#### [WHAT TO PRODUCE]
According to the text on the Teddington Direct River Abstraction project, into which part of the Thames would the "maintenance flow" of recycled water be released in standby mode?

[QUOTED PASSAGE — start]

Working with Water Resources South East (WRSE), we’ve identified that the Teddington Direct River Abstraction (TDRA) project is the right solution to help protect London from the risk of drought. During periods of prolonged dry weather, the project could provide up to 75 million extra litres of water a day - that’s enough for over half a million people.
Water would be abstracted from the river upstream of Teddington Weir and transferred along a section of new connecting pipeline to an existing underground tunnel to our reservoirs to become drinking water.
The abstracted water would be replaced with recycled water from Mogden Sewage Treatment Works in Isleworth, transferred to the river along a new underground pipeline to an outfall structure upstream of Teddington Weir. This way, we’d be able to access additional supplies of water from the river, while ensuring river levels are maintained and the river environment and ecology protected.
Water treatment
At the heart of this project is the use of water recycling, a tried-and-tested method used widely in other countries to treat wastewater so that it can be introduced back into the environment.
Rainwater flows into our lakes, rivers, and streams, as well as being absorbed into the ground. We abstract water from rivers and groundwater sources and treat it in our water treatment works to turn it into top-quality drinking water. We pump that to your taps via our network of 20,000 miles of water pipes.
Once water’s been used, we call it wastewater. It goes down your drain or plughole into our network of sewer pipes. These lead to our sewage treatment works, where we treat the water until it’s clean enough to go back into the rivers or sea.
Typically, wastewater is piped to sewage treatment works, where it can be filtered before undergoing “primary” and “secondary” treatment to make it safe to be released back into local watercourses. At some sewage treatment works there is a further stage, called “tertiary treatment", a process outlined in the image below.
We've completed testing water recycling processes in a pilot plant at Mogden Sewage Treatment Works. We're working closely with the Environment Agency to consider the data from our testing, ensuring compliance with environmental safety regulations.
We’d only use the project during droughts, which we estimate will happen roughly every two years, usually between late summer and late autumn. We’d reach an operating agreement with the Environment Agency that would set out when we can use it.
In order to keep the treatment facility in good working order at other times, we’d need to run water through it, at a low volume, called a “maintenance flow”. We'd release the “maintenance flow” of recycled water generated in standby mode into the tidal Thames at Isleworth Ait, through the existing Mogden Sewage Treatment Works outfall. Because it has been through the Tertiary Treatment Plant, the maintenance flow would support water quality improvements in that part of the tidal Thames.
Our proposals for the TDRA project are overseen by RAPID (Regulators’ Alliance for Progressing Infrastructure Development), a consortium of water industry regulators. RAPID has implemented a ‘gated’ regulatory process to ensure that all new strategic water supply options are considered in a fair, consistent and transparent way, and that customers’ money is spent wisely.
More information about RAPID and the gated process can be found here, where you'll also find the technical reports, additional information provided to RAPID and feedback from RAPID relating to the project.
In 2023, the Secretary of State confirmed that the project should be treated as a development of national significance for which a Development Consent Order (DCO) is required. Details of the Request and the Decision are available here. The DCO process provides opportunities for people to have their say on the proposals before a final decision is made by the Secretary of State.
When we apply for permission to build the project in 2027, we’ll include a full Environmental Impact Assessment (EIA). This will set out how we we’d reduce and manage potential effects on the local community and surroundings during construction. We’d carefully manage things like traffic, noise, dust and lighting and would keep local people informed. We’ll continue to engage and work closely with organisations like the local authorities and Environment Agency as we develop the project further.

[QUOTED PASSAGE — finish]
[RECORDS — start]

Within GGA-PBEsol, Ti2Co2NiCuIn2 (space group P4/nmm) is found to have a mean atomic volume of 13.9 Å^3/atom.
Fe6Zn (space group P4/nmm) was studied in r2SCAN meta-GGA, where its mean atomic volume equals 12.0 Å^3/atom.
Fe9(OH)27·5H2O (space group P1) was studied in r2SCAN+U+rVV10, where its mean atomic volume equals 7.9 Å^3/atom.
Within r2SCAN meta-GGA, Ti4Si (space group P-1) is found to have a mean atomic volume of 16.4 Å^3/atom.
Within r2SCAN+rVV10, ScSbN (space group C2/m) is found to have a mean atomic volume of 17.6 Å^3/atom.
CuFeTeO5F (space group Pna2_1) was studied in r2SCAN+U, where its mean atomic volume equals 10.9 Å^3/atom.
Within r2SCAN+U, CsFeO2 (space group Pna2_1) is found to have a mean atomic volume of 19.9 Å^3/atom.
Within r2SCAN+rVV10, VAu5BeSb3 (space group Pmma) is found to have a mean atomic volume of 20.4 Å^3/atom.
CoPdZrO6 (space group P312) was studied in r2SCAN+U, where its mean atomic volume equals 10.7 Å^3/atom.
Within r2SCAN meta-GGA, CdCr2Te2 (space group P-4m2) is found to have a mean atomic volume of 28.0 Å^3/atom.
ZnPtS2 (space group Pnnm) was studied in r2SCAN+rVV10, where its mean atomic volume equals 18.6 Å^3/atom.
Within r2SCAN meta-GGA, CuBS2 (space group R3m) is found to have a mean atomic volume of 13.3 Å^3/atom.
Within r2SCAN+rVV10, VAg2As2 (space group R-3m) is found to have a mean atomic volume of 17.9 Å^3/atom.
Within r2SCAN meta-GGA, FeCo8Ir3B4 (space group Pm) is found to have a mean atomic volume of 10.1 Å^3/atom.
Ti2OsO6 (space group P21/c) was studied in r2SCAN+U, where its mean atomic volume equals 10.6 Å^3/atom.
Within r2SCAN+rVV10, Zr2As2Te (space group R-3m) is found to have a mean atomic volume of 23.4 Å^3/atom.
Ca3TiOS4 (space group P-1) was studied in r2SCAN meta-GGA, where its mean atomic volume equals 20.4 Å^3/atom.
Mg3B2N4 (space group P4_2/nnm) was studied in r2SCAN meta-GGA, where its mean atomic volume equals 14.8 Å^3/atom.
Within r2SCAN meta-GGA, CaSeO4 (calcium selenate) (space group Pbcn) is found to have a mean atomic volume of 12.5 Å^3/atom.
Y4As2Se3 (space group Cc) was studied in r2SCAN+rVV10, where its mean atomic volume equals 26.8 Å^3/atom.
Ag3ScO3 (space group P6_3/mmc) was studied in r2SCAN meta-GGA, where its mean atomic volume equals 14.0 Å^3/atom.
Ca2NiWO6 (space group P2_1/c) was studied in r2SCAN+U, where its mean atomic volume equals 11.5 Å^3/atom. Measurements on Ca2NiWO6 (P21/c) find a volume of 11.50 Å³/atom (diffraction).
Within r2SCAN meta-GGA, Ca3N2 (calcium nitride) (space group C2/m) is found to have a mean atomic volume of 18.4 Å^3/atom.
Fe2SbTe (space group P-6m2) was studied in r2SCAN meta-GGA, where its mean atomic volume equals 19.4 Å^3/atom.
Computed values

[PBE] BeAl6O10 [P21/c]: lattice parameter along the a axis = 9.012 angstrom, length of lattice vector b = 13.965 angstrom
[PBEsol] LiNO3 [R-3c, No. 167]: mean atomic volume = 9.5 Å³/atom
[r2SCANh] Na2Ti2As2O [I4/mmm, No. 139]: theoretical minimum direct energy gap = 0.70 eV
[r2SCAN0] B2 RhAl: lattice parameter along the a axis = 2.954 angstrom; vs measured: a = 2.981 Å (B2)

r2SCAN+D3(BJ)-ATM+SOC run on CsKRb2Mg4Bi4 (I4mm) finished: mean atomic volume = 35.4 Å^3/atom
MS2 run on ScAlO3 (Pm-3m) finished: mean atomic volume = 9.5 Å^3/atom; vs experiment: ScAlO3 (Pnma): volume 9.30 Å³/atom (293 K, diffraction)
DFT-PBEsol run on Ca4ZnAl (P4/mmm) finished: mean atomic volume = 29.5 Å^3/atom
optB88-vdW run on CuZn2GaTe4 (I-42m), ε_biax = -1.6% in the (100) plane finished: mean atomic volume = 28.4 Å^3/atom
GFN1-xTB (tight binding) run on GaAl2P3 (Imm2), ε_biax = +1% in the (001) plane finished: mean atomic volume = 22.0 Å^3/atom
DFT (r2SCAN) run on HfZr3O8 (I-42m) finished: mean atomic volume = 11.2 Å^3/atom
TM run on W3Ta (P4/mmm) finished: mean atomic volume = 16.3 Å^3/atom
hybrid DFT (HSE06) run on TaCo2 (Cmmm) finished: mean atomic volume = 12.3 Å^3/atom; vs experiment: TaCo2 (Fd-3m): volume 12.59 Å³/atom (diffraction)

Simulation summary

Q: What does r2SCAN give for TiTa2Sb (P42/mmc, no. 131) (on the lattice of TiV2Sb)?
A: The theoretical E_gap is 0.0 eV.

First-principles data

Nb2W3 [Fmmm, orthorhombic], -1.5% isotropic strain within the (001) plane by PET-MAD-S 1.6 (machine-learned potential) -> V/N 16.4 Å³ per atom
SrCoNO2 [P4/mmm], +2.4% uniaxial strain along [110] by DFT-PBEsol -> lattice constant a 4.031 Å, unit cell dimension c 3.425 Å, volumetric mass density 5.749 g/cm³, mean distance to the closest neighbouring atom 2.020 Å, shortest Co nearest-neighbour distance 1.712 Å, first-shell Co bond distance (max.) 1.712 Å
InGaSSe [P3m1] by r²SCAN+rVV10 (remark: doubtful: it includes the strain energy of another functional's geometry) -> E_f -0.69 eV atom⁻¹
IrRu3O8 [Cmmm, orthorhombic] by GFN1-xTB (tight binding) -> V/N 10.8 Å³ per atom
Tl3AsS3 [R3m, rhombohedral] by DFT-PBEsol -> conduction-band effective mass 0.31 m_0
Ba2CoGa3 [Fmmm] by DFT-PBE -> V/N 27.7 Å³ per atom
PbTaCSn [P3m1, trigonal] by PET-OMat-S (machine-learned potential) (remark: doubtful: it includes the strain energy of another functional's geometry) -> E_f 0.56 eV atom⁻¹
ordered Cd0.125Zn0.875O [Amm2, orthorhombic] by MACE-MPA-0 (machine-learned potential) -> E_f -1.50 eV atom⁻¹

## YBiTe in P4/nmm
r²SCAN results
theoretical band gap E_g: 0.00 eV

## Rb2HfBr6 in P63mc
r2SCAN+rVV10 results
average volume per atom: 32.6 Å3/atom

## Na4TiSe4 in Pnma
HSE results
theoretical minimum direct energy gap: 3.13 eV

## Sr2Y5As4 in P-3m1
GGA-PBEsol results
magnetic moment per atom: 0.00 μ_B/atom

## Cu2BeSiSe4 in I-4
r²SCAN results
magnetic moment per atom: 0.00 μ_B/atom

## Th2Cu in I4/mcm
r2SCAN, from the Fermi surface results
average plasma frequency ω_p: 4.22 eV

## KAu (potassium auride) in Fm-3m
HSE results
theoretical minimum direct energy gap: 2.79 eV
volumetric mass density: 4.90 g/cm^3

## Sc5Pt2Bi in I4/mcm
r2SCAN, from the Fermi surface results
average plasma frequency ω_p: 1.80 eV

## RbTlCl2 in R-3m
r2SCAN+rVV10 results
magnetic moment per atom: 0.00 μ_B/atom

## ThSb2N in I4/mmm
r2SCAN+rVV10 results
average volume per atom: 27.1 Å3/atom

## CuCrS2 (copper chromium disulfide) in R3m
r2SCAN+rVV10 results
largest atomic magnetic moment: 2.73 Bohr magnetons
spontaneous magnetization: 0.00 T
min(E_non-FM) − E_FM: -4 meV per magnetic atom
expt.: ordered moment 2.37 μB (for Cr, by neutron diffraction)

## Rb3Nb(O2)4 (rubidium tetraperoxoniobate) in I-42m
r2SCAN, for one domain at 0 K results
magnitude of the longitudinal piezoelectric coefficient d_33 along c: 0.0 pC/N

## TeF4 (tellurium(IV) fluoride) in P212121
HSE results
theoretical minimum direct energy gap: 5.82 eV

## LaZrOS2 in Pnma
r2SCAN+rVV10 results
spin polarization P of the electric current (P < 0 for minority spin): -5 %
root mean square Fermi velocity: 2.57 10⁵ m/s
lowest intraband plasma frequency over all polarization directions: 0.41 eV
ρλ product: 56.2 10⁻¹⁶ Ω m²
best-axis ρλ product: 20.5 10⁻¹⁶ Ω m²
ρλ figure of merit along the least favorable axis: 509.8 10⁻¹⁶ Ω m²

## LaCrF6 in R-3
GGA-PBEsol results
volumetric mass density: 5.45 g/cm^3

## AgAt (silver astatide) in Fm-3m
HSE results
theoretical band gap E_g: 0.91 eV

Simulation summary

1. CMo2Tc2 (space group R-3m): DFT (r2SCAN) calculated band-gap energy 0.00 eV
2. NbO7Sb3 (space group P-1): hybrid DFT (HSE06) calculated band-gap energy 3.14 eV
3. Ba3GeO4 (space group Pmn21): hybrid DFT (HSE06) calculated band-gap energy 3.50 eV
4. V3Ru5CuGe (space group Cm): DFT (r2SCAN) calculated band-gap energy 0.00 eV
5. NdCrSe3 (space group Pnma): hybrid DFT (HSE06) (remark: 4f levels left out) calculated band-gap energy 0.63 eV
6. F6K2Ni (space group P-3m1): hybrid DFT (HSE06) calculated band-gap energy 4.45 eV
7. Cd2SbAs (space group Pca21): hybrid DFT (HSE06) calculated band-gap energy 0.59 eV
8. C7Mo4Ti3 (space group R3m): DFT (r2SCAN) calculated band-gap energy 0.00 eV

Computed values

## CaNi2In2 in C2/m, (010) surface, 9.9 Å film
GGA-PBEsol results
vacuum work function: 3.85 eV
formula & space group & system & lab value & theory & volume [Å³/atom] \\
\hline
α-AgSbS2 & C2/c & started as C2 & volume 23.17 Å³/atom (diffraction) & DFT (LDA) & 21.5 \\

Calculated properties

r2SCAN predicts that NaCl-type calcium selenide has a lattice constant a of 5.944 Å, a mass per unit volume of 3.766 g/cm^3, an average nearest-neighbour interatomic distance of 2.972 Å and a mean interatomic distance between calcium and its 6 nearest neighbouring atoms of 2.972 Å. As measured, CaSe (Fm-3m) has a = 5.91 Å (host lattice for dilute Eu2+ doping) and a density of 3.82 g/cm³.
PBEsol predicts that AlAuLiY (F-43m, #216) (remark: doubtful) has an average high-frequency dielectric constant of 22.21, an average lattice thermal conductivity at 300 K of 4.578 W/(m·K), an average κL at 300 K (isotopically pure) of 4.594 W/(m·K) and a directionally averaged long-wavelength refractive index of 4.713.
HSE06 predicts that ordered In2Sb0.5As2.5 (Imm2, #44) (at the lattice parameters of In4GaAs5) has a calculated electronic band gap of 0.22 eV.
HSE06 gives BeMnO4Zn2 (I-42m, #121) (-2.4% [110] uniaxial strain) a lowest Γ-point phonon frequency excluding acoustic modes (imaginary reported as negative) of 149.4 cm^-1.
AM05 predicts that AsNi5Zr (P4/mmm, #123) (at the lattice parameters of ZrPd5As) has a density of states within about 0.2 eV of the Fermi energy of 0.600 states/eV per atom.
rev-vdW-DF2 gives tetradymite-type Bi2Se2Te (under 6 GPa) (remark: without LO-TO splitting) a highest phonon wavenumber at q = 0 (without LO–TO splitting) of 182 cm^-1. In experiments on Bi2Se2Te (rhombohedral tetradymite-type, R-3m) at ambient pressure, the highest zone-centre phonon is 159 cm⁻¹ (300 K, polarised micro-Raman).
PBEsol predicts that NbPt2 (Immm, #71) (+1.6% equibiaxial strain in (001)) (remark: without LO-TO splitting) has a highest phonon wavenumber at q = 0 (without LO–TO splitting) of 183 cm^-1.
MN12-SX predicts that Cd2HgS2Se (Imm2, #44) has a calculated lowest direct band-gap energy E_dir of 1.081 eV.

Computed values

formula & symmetry & system & theory & remark & result \\
\hline
rhombohedral CrNbCN & R3m & - & HSE12s & - & density of electronic states g(E) within roughly 0.2 eV on either side of the Fermi level 0.133 states/eV per atom; spin polarization near EF -99.99 %; maximum site-projected spin moment 2.430 Bohr magnetons \\
tetragonal Tl4PbTe3 & I4/mcm & substitutional Sb on the Te site (10-fold site), 16.7% Sb-doped & TM & doubtful & total magnetization of the cell 0.366 Bohr magnetons; maximum site-projected spin moment 0.067 Bohr magnetons \\
tetragonal TiTaSn (001) & I4/mmm & 21.9 Å thick film & DFT (r2SCAN) & - & density of electronic states g(E) within roughly 0.2 eV on either side of the Fermi level 0.528 states/eV per atom \\
monoclinic Hf2CoAu (010) & P2_1/m & 4.2 Å thick film & DFT (r2SCAN) & - & specific surface energy 1.92 J/m^2 \\
rhombohedral Sn3Ge11 & R3m & substitutional In on the Sn site (site 2 of 3), on 1 of 9 sublattice sites & BEEF-vdW & - & density of electronic states g(E) within roughly 0.4 eV on either side of the Fermi level 0.108 states/eV per atom \\
orthorhombic TaIr5 (010) & Cmmm & 11.6 Å thick film & DFT-LDA & - & work function Φ 4.68 eV \\
Pt2AuCu & P63/mmc & - & PET-MAD-S 1.6 (machine-learned potential) & - & V/N 15.0 Å³ per atom \\
orthorhombic Fe5Ni3 & Cmmm & neutral missing Ni atom (next to 10 Fe and 2 Ni), in the nickel-rich limit, using a cell of 32 atoms & DFT (r2SCAN) & doubtful: it relaxed to a cell whose proportions differ from the given one's by over 8% & E_f 2.10 eV \\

## ruthenium diselenide (P21/m)
r²SCAN with spin–orbit coupling results
valence-band spin splitting: 0.00 meV
valence-band spin-splitting coefficient α: 0.00 eV Å
conduction-electron spin splitting: 0.00 meV
conduction-band spin-splitting coefficient α: 0.00 eV Å

## Ba2Sn3Sb6 (Pnma)
r²SCAN with spin–orbit coupling results
valence-band spin splitting: 0.00 meV
valence-band spin-splitting coefficient α: 0.00 eV Å
conduction-electron spin splitting: 0.00 meV
conduction-band spin-splitting coefficient α: 0.00 eV Å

Computed values

trigonal Pd2AgSn2 (P3m1), neutral Pd-on-Ag antisite, 30-atom cell
functional: rSCAN
density of states within about 0.4 eV of the Fermi level: 0.313 states/eV per atom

DFT results

r2SCAN meta-GGA predicts that trigonal calcium magnesium antimonide CaMg2Sb2 [P-3m1, trigonal] has an enthalpy of formation of -0.9 eV/atom.

DFT-LDA predicts that orthorhombic lanthanum manganese germanide LaMn2Ge2 [Fmmm, orthorhombic] has a theoretical VBM–CBM gap of 0.0 eV.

Simulation summary

arsenic trifluoride (AsF₃) (space group Pna2₁) by r²SCAN+D4 → volume 15.5 Å³/atom
Sr₂GeTcO₆ (space group P4/mmm) by DFT (r2SCAN) → volume 11.8 Å³/atom
Sr2CoO3Cl (space group P2/c) by r²SCAN+U → volume 15.7 Å³/atom [experiment: Sr2CoO3Cl (P4/nmm): volume = 15.57 Å³/atom (diffraction)]
CdTiO3 (space group Pmc21) by DFT (r2SCAN) → volume 11.0 Å³/atom [experiment: CdTiO3 (Pna21): volume = 11.03 Å³/atom (diffraction)]
MnNiSb (space group R-3m) by DFT (r2SCAN) → volume 17.1 Å³/atom [experiment: MnNiSb (F-43m): volume = 17.23 Å³/atom (diffraction)]
NaLiMg₃Sn₂ (space group C2/m) by DFT (r2SCAN) → volume 23.6 Å³/atom
Ra₂GdWO₆ (space group P6₃/mmc) by r²SCAN+U → volume 16.3 Å³/atom
Cu₂VPN₄ (space group I-4) by r²SCAN+rVV10 → volume 10.2 Å³/atom
TiRe₂O₆ (space group C2/m) by DFT (r2SCAN) → volume 10.4 Å³/atom
Fe₇O₉F₃ (space group P1) by r²SCAN+U → volume 10.8 Å³/atom
double perovskite Ba2MnMoO6 (space group Fm-3m) by hybrid DFT (HSE06) → volume 13.7 Å³/atom [experiment: volume = 13.62 Å³/atom (diffraction)]
lithium boron nitride (Li₃BN₂) (space group I4/mmm) by r²SCAN+rVV10 → volume 9.6 Å³/atom [experiment: Li3BN2 (P42/mnm): volume = 9.45 Å³/atom (diffraction)]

First-principles data

| Crystal | Space group | System | Method | Lowest optical phonon at the zone centre (negative if imaginary) [cm⁻¹] |
|---|---|---|---|---|
| Bi2OS2 | P4/nmm | -1.5% biaxial strain in the (110) plane | HSE06+D3 | 26.73 |
| Sn2CSi5 | #111 | - | SevenNet-0 (machine-learned potential) | 54.90 |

MACE-MPA-0 (machine-learned potential) predicts that LaPdGeP (P4/nmm, no. 129) has a lowest optical phonon at the zone centre (negative if imaginary) of 58.41 cm⁻¹.
DFT (r2SCAN) predicts that L12 TaRh$_3$ (under uniaxial strain of -1.2% in the [110] direction) has a volume of 14.3 Å³ per atom. When unstrained TaRh3 (Pm-3m) is measured, the volume is 14.38 Å³/atom (diffraction).
PET-OMat-S (machine-learned potential) gives SbGa4As5 (R3m) (remark: without LO-TO splitting) a top optical phonon of 252 cm⁻¹.
DFT-PBEsol gives zirconium palladium antimonide (Zr$_2$PdSb$_3$) (P$\bar{4}$m2, no. 115) a volume of 21.8 Å³ per atom.
r2SCAN+D3(BJ)-ATM predicts that CsHgInBr6 (P312) (remark: without LO-TO splitting) has a top optical phonon of 184 cm⁻¹.
r2SCAN+D3(BJ) gives InSe (F-43m) a density of states within about 0.2 eV of the Fermi level of 0.600 states/eV per atom, a mean Fermi velocity of 4.761 10⁵ m/s and an energy relative to the R3m structure of 348.8 meV/atom.
MACE-MPA-0+D3(BJ) (machine-learned potential) predicts that Cu$_2$BrI (P4$_2$cm, no. 101) has a volume of 26.6 Å³ per atom.
WC predicts that Mg3AuZn2 (P4/mmm) has a density of states within about 0.2 eV of the Fermi level of 0.297 states/eV per atom, a Drude plasma energy (mean over directions) of 8.143 eV, a Drude plasma energy (in the basal plane) of 8.354 eV, a Drude plasma energy (along c) of 7.704 eV, a resistivity times mean free path, ρλ (mean over directions) of 9.159 10⁻¹⁶ Ω m² and a resistivity times mean free path, ρλ (in the basal plane) of 8.738 10⁻¹⁶ Ω m².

[RECORDS — finish]

#### [RESULT OF THE TASK]
The tidal Thames at Isleworth Ait.